Like virtually every Google Earth user, the first thing I did with the software was navel-gaze. I zoomed in on my home and was astonished by the level of detail, like the garbage cans out on the sidewalk. Obviously, I wasn’t the only one who was amazed: “Since its debut on the internet three years ago, Keyhole has had a hi
gh gee-whiz factor,” wrote a technology reviewer for the New York Times. “When I first saw the site, I sat transfixed as it zoomed from an astronaut’s-eye view of our planet down to a detailed shot of my house, with individual shrubs visible in the yard.”25
Google expanded the software in 2007 to include Hubble Space Telescope photos of the moon, the constellations and Mars, and added the ocean floor in 2009. The company’s internet competitors, including Microsoft, Yahoo and MapQuest, were all forced to follow suit with their own three-dimensional mapping software, creating a boom in the commercial satellite photography market.

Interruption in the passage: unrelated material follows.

crystal, symmetry, case, functional, remark, highest phonon wavenumber at q = 0 (without LO–TO splitting) [cm-1], expt.
Al2TeSe4, #87, -, r2SCAN meta-GGA, without LO-TO splitting, 419, -
ordered Sn0.5Si0.125Ge0.375, #160, -, r2SCAN meta-GGA, without LO-TO splitting, 327, -
strontium tungstate, #166, -, r2SCAN meta-GGA, without LO-TO splitting, 832, SrWO4 (I41/a): highest zone-centre phonon = 921 cm⁻¹ (room-temperature Raman scattering)
Ba2TiSnO6, #225, under 6 GPa, DFT (PBEsol), without LO-TO splitting, 794, -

While the loosening of restrictions succeeded in creating a vibrant market for satellite photography, it also created headaches for governments and privacy advocates around the world. Google Earth’s launch was immediately followed by media commentary on the software’s potential negative effects, from complaints about invasion of privacy to concerns over national security. “Terrorists don’t need to reconnoiter their target,” said Lieutenant General Leonid Sazhin, an analyst for the Federal Security Service, the Russian security agency that succeeded the KGB. “Now an American company is working for them.”26 Google deepened the criticism in 2007 when it launched Street View, a feature that provides 360-degree panoramic ground-level views of city streets. Communities and privacy watchdogs around the world, including those in Canada and the United Kingdom, have raised concerns about Street View or passed outright bans of the software. Google relented somewhat in 2008 when it agreed to blur people’s faces captured in Street View photos, but concerns about the company’s further intrusion into daily life continue to swirl.
Home Invasion
Playboy’s effect on imaging technology was accidental and indirect, but by the eighties, new technologies meant that the larger sex industry was exerting a much greater and more purposeful influence on the emerging home entertainment business. While cable television systems began rolling out in the United States in 1948, primarily to serve mountainous areas that couldn’t get strong over-the-air reception, they only gained acceptance in the late sixties when competition emerged in the form of satellite TV providers. Cable penetration went from only 6.4 percent of American households in 1968 to 17.5 percent ten years later and 52.8 percent in 1988.27 Rolling all that cable out, however, was costly for the providers, who needed quick revenue to justify the expense. Porn was just what the doctor ordered (or rather, what the companies’ shareholders ordered).